Meta recently announced Llama 3.1, and there’s a lot of excitement. I finally had some time to experiment with locally run open-source models. The small 8B model, in particular, produces surprisingly useful output, with reasonable speed. Getting started is straightforward.

Running Llama 3.1 Locally

First, you’ll need to install Ollama, which you can download from here.

Next, open your terminal and run:

ollama run llama3.1:8b

This command will pull and run the smallest Llama 3.1 model, which operates at a reasonable speed even on a MacBook Air. To exit, type /bye.

You can also directly provide a prompt in the terminal:

ollama run llama3.1:8b "Tomorrow is a..."

Using Llama 3.1 from R

Hause Lin has created a lovely R wrapper for Ollama, allowing you to use Llama 3.1 within your R scripts. To install the wrapper, use:

devtools::install_github("hauselin/ollamar")

Now, you can use it as follows:

library(ollamar)

generate("llama3.1", "Tomorrow is a...", output = "text")

Applications

Running this locally without privacy concerns opens up a so many possibilities.

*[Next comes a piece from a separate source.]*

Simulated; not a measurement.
{"formula": "Cu3AsSe2S2", "space_group": "C2", "property": "Seebeck coefficient against doping and temperature", "of": {"carriers": "holes"}, "method": {"name": "Boltzmann equation at a constant relaxation time, on r²SCAN's bands with spin–orbit coupling", "program": "The DFT code and BoltzTraP2 26.3.1", "known_error": "In our tests on six undoped semimetals at 300 K, it had the wrong sign in four, and missed the measured coefficients by 9 to 177 μV/K. In later tests with the DFT code on ScAs and WSi₂, whose bands overlap by over 1 eV, it had the right signs, and missed their small coefficients by up to 7 μV/K. Our only test on a doped crystal whose bands overlap by over 0.1 eV in r²SCAN was Cu₃SbSe₄, which is really a semiconductor, and there it missed measured coefficients by up to 340 μV/K."}, "notes": ["BoltzTraP2 interpolated the bands from 600 k-points that symmetry leaves distinct, and misses further points near the edges by about 4 meV.", "Each mass is that of one parabolic band with as many holes and the same conductivity or Seebeck coefficient. Those are of the holes alone, and count the undoped crystal's own among them.", "The values without an axis are for grains of all orientations side by side. In so low a symmetry the axes are the conductivity's principal ones, which are found anew at each doping and temperature.", "While one sign of carrier conducts, the coefficient depends on how the relaxation time changes with energy, and not on its length. The second set of values has scattering in proportion to the density of states, which in doped crystals missed measurements by more, nearly always falling short, and sometimes had the wrong sign. Among undoped semimetals it had the measured sign in CoSi, NbP, NbAs, TaAs and ScAs, but on r²SCAN's bands not in Fe₂VAl.", "Doping only moves the Fermi level in the static crystal's bands, which is crude at 10²¹ per cm³. Phonon drag and polarons are left out, and whether the crystal can be so doped or so heated isn't calculated.", "The remaining notes are on the crystal's structure and ground state.", "r²SCAN puts Cu's and Ag's filled d levels too high, so such a compound's gap is typically 0.6 to 1.1 eV too narrow, and can close."], "caution": "Some of these results are doubtful; see the notes after them.", "values": {"net_doping_per_cm3": [1e+18, 1e+19, 1e+20, 1e+21], "seebeck_coefficient_microvolt_per_K": {"300 K": [29, 29, 33, 39], "600 K": [43, 44, 49, 69], "900 K": [49, 50, 56, 83]}, "seebeck_coefficient_with_scattering_by_density_of_states_microvolt_per_K": {"300 K": [4, 5, 8, 18], "600 K": [8, 8, 11, 22], "900 K": [11, 11, 13, 19]}, "seebeck_coefficient_by_axis_microvolt_per_K": {"best conducting": {"300 K": [30, 31, 35, 36], "600 K": [36, 36, 45, 66], "900 K": [30, 31, 42, 80]}, "second": {"300 K": [22, 22, 26, 39], "600 K": [28, 29, 36, 67], "900 K": [34, 34, 38, 77]}, "third": {"300 K": [36, 36, 37, 42], "600 K": [71, 71, 71, 75], "900 K": [98, 98, 98, 95]}}, "conductivity_over_relaxation_time_1e18_per_ohm_m_s": {"300 K": [28, 28, 30, 52], "600 K": [33, 33, 34, 53], "900 K": [39, 39, 40, 55]}, "conductivity_over_relaxation_time_by_axis_1e18_per_ohm_m_s": {"best conducting": {"300 K": [31, 31, 33, 57], "600 K": [35, 36, 37, 57], "900 K": [43, 43, 43, 58]}, "second": {"300 K": [30, 30, 31, 52], "600 K": [35, 35, 36, 54], "900 K": [43, 43, 43, 57]}, "third": {"300 K": [24, 24, 26, 46], "600 K": [27, 27, 29, 48], "900 K": [31, 31, 33, 50]}}, "undoped_seebeck_coefficient_microvolt_per_K": {"300 K": 29, "600 K": 43, "900 K": 49}, "undoped_seebeck_coefficient_with_scattering_by_density_of_states_microvolt_per_K": {"300 K": 4, "600 K": 8, "900 K": 11}, "undoped_seebeck_coefficient_by_axis_microvolt_per_K": {"best conducting": {"300 K": 30, "600 K": 35, "900 K": 30}, "second": {"300 K": 22, "600 K": 28, "900 K": 33}, "third": {"300 K": 36, "600 K": 71, "900 K": 98}}, "undoped_conductivity_over_relaxation_time_1e18_per_ohm_m_s": {"300 K": 28, "600 K": 33, "900 K": 39}, "undoped_conductivity_over_relaxation_time_by_axis_1e18_per_ohm_m_s": {"best conducting": {"300 K": 31, "600 K": 35, "900 K": 43}, "second": {"300 K": 30, "600 K": 35, "900 K": 43}, "third": {"300 K": 24, "600 K": 27, "900 K": 31}}, "undoped_carriers_of_each_sign_per_cm3": {"300 K": 3e+20, "600 K": 3.8e+20, "900 K": 5.2e+20}, "fermi_level_below_the_valence_band_top_eV": {"300 K": [0.12, 0.12, 0.14, 0.24], "600 K": [0.11, 0.12, 0.13, 0.23], "900 K": [0.11, 0.11, 0.12, 0.21]}, "conductivity_mass_in_electron_masses": {"300 K": [0.63, 0.63, 0.63, 0.66], "600 K": [0.65, 0.65, 0.65, 0.69], "900 K": [0.71, 0.71, 0.71, 0.76]}, "seebeck_mass_in_electron_masses": {"300 K": [1.8, 1.8, 1.8, 1.9], "600 K": [1.9, 1.9, 1.9, 1.9], "900 K": [1.9, 1.9, 1.9, 2.0]}, "highest_power_factor_over_relaxation_time_1e10_W_per_m_K2_s": {"300 K": 7.8, "600 K": 25, "900 K": 38}, "doping_at_that_power_factor_per_cm3": {"300 K": 1e+21, "600 K": 1e+21, "900 K": 1e+21}, "seebeck_coefficient_at_that_power_factor_microvolt_per_K": {"300 K": 39, "600 K": 69, "900 K": 83}, "overlap_of_these_bands_eV": 0.34}, "structure": {"cell": {"a": 12.012, "b": 5.402, "c": 5.421, "beta": 116.32}, "sites": [["Cu", "2a", 0, 0, 0], ["Cu", "4c", 0.2502, 0.4807, 0.2779], ["As", "2b", 0, 0.4658, 0.5], ["Se", "4c", 0.1302, 0.7299, 0.8806], ["S", "4c", 0.1252, 0.2283, 0.3742]], "relaxed_in": "r²SCAN", "starting_structure": "a calculated one from the Open Quantum Materials Database"}, "ground_state": {"method": "r²SCAN", "program": "dft", "energy_above_hull_meV_per_atom": 24, "magnetic_order": "none"}, "notes_on_the_results": {"notes": ["The undoped crystal's own electrons and holes change the coefficient by 10 μV/K or more up to 10²¹ per cm³ at 300 K, up to 10²¹ at 600 K and up to 10²¹ at 900 K, and the second set's often at heavier doping and lower temperature too. Those values hang on the overlap, and on giving electrons and holes the same relaxation time. r²SCAN can close a real gap. HSE06 gives these bands a gap of 0.21 eV.", "The bands have an overlap of 0.34 eV, against an overlap of 0.35 eV without spin–orbit coupling. A narrow gap or an overlap can change much with the method, and these results with it.", "Within 0.3 eV of their top, the valence bands have maxima at a point near k = (0.11, 0.01, −0.04) (2 valleys, in one spin–orbit branch). Here k is in the reciprocal axes of the conventional cell. Valleys with a barrier of under 15 meV between them count as one. Where the coupling parts the spins, a valley that is named for a point may lie beside it.", "If the real crystal has a gap, even HSE06 may leave it too narrow or closed, since the structure was relaxed without one, which can move the bonds that set it.", "The undoped values hang on the overlap, and the coefficient above all on the assumption that electrons and holes have the same relaxation time.", "The highest power factor is sought among the dopings of 10¹⁷ to 10²¹ per cm³ that give the coefficient the carriers' own sign, and leave the Fermi level within 0.5 eV of the overlap. At 300, 600 and 900 K it is still rising at one of those limits. At 300, 600 and 900 K its coefficient is under 100 μV/K in size, so the carriers' own conduction of heat would leave a poor thermoelectric."]}, "run_times": {"this_property": ["r²SCAN+SOC single point with band energies, 3 runs (8 atoms, 320 k-points): from 65 s (bands at 72 k-points) to 2.3 min (bands at 265 k-points) on 16 vCPUs (Intel Xeon), summing to 5.7 min.", "BoltzTraP2, band interpolation and Boltzmann transport (8 atoms, 12 bands, 600 irreducible k-points): 9 s on 4 vCPUs (AMD EPYC).", "BoltzTraP2, band interpolation and search for valleys (8 atoms, 12 bands, 600 irreducible k-points): 8 s on 4 vCPUs (AMD EPYC).", "Together these used 93 vCPU-minutes."]}}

For example, if you want to get a short summary of all the README files in your Git folder, you can do something like this:

library(fs)
library(tidyverse)
library(ollamar)

files <-
  fs::dir_ls("~/git", recurse = TRUE, glob = "*.md") |>
  head(4)

summarize_md <- function(file) {
  generate(
    "llama3.1",
    paste(
      "Summarize in 3 bullet points, ",
      "use a descriptive title, ",
      "avoid sentences like 'this is a summary...', or 'Here are the 3 bullet points...'.",
      paste(readLines(file), collapse = "\n")
    ),
    output = "text"
  )
}

ans <-
  tibble(file = files) |>
  mutate(summary = map_chr(file, summarize_md))

ans
#> # A tibble: 5 × 2
#>   file                                                   summary
#>   <fs::path>                                             <chr>
#> 1 /Users/christophsax/git/adminr/201909_slides/README.md "**Autumn Meetup Highl…
#> 2 /Users/christophsax/git/adminr/202103_slides/README.md "**Key Takeaways from …
#> 3 /Users/christophsax/git/adminr/202205_slides/README.md "**Spring Meetup 2022 …
#> 4 /Users/christophsax/git/adminr/202212_slides/README.md "**Key Takeaways from …

With this setup, you can quickly generate summaries for README files, or any other text documents, directly within R. Happy experimenting!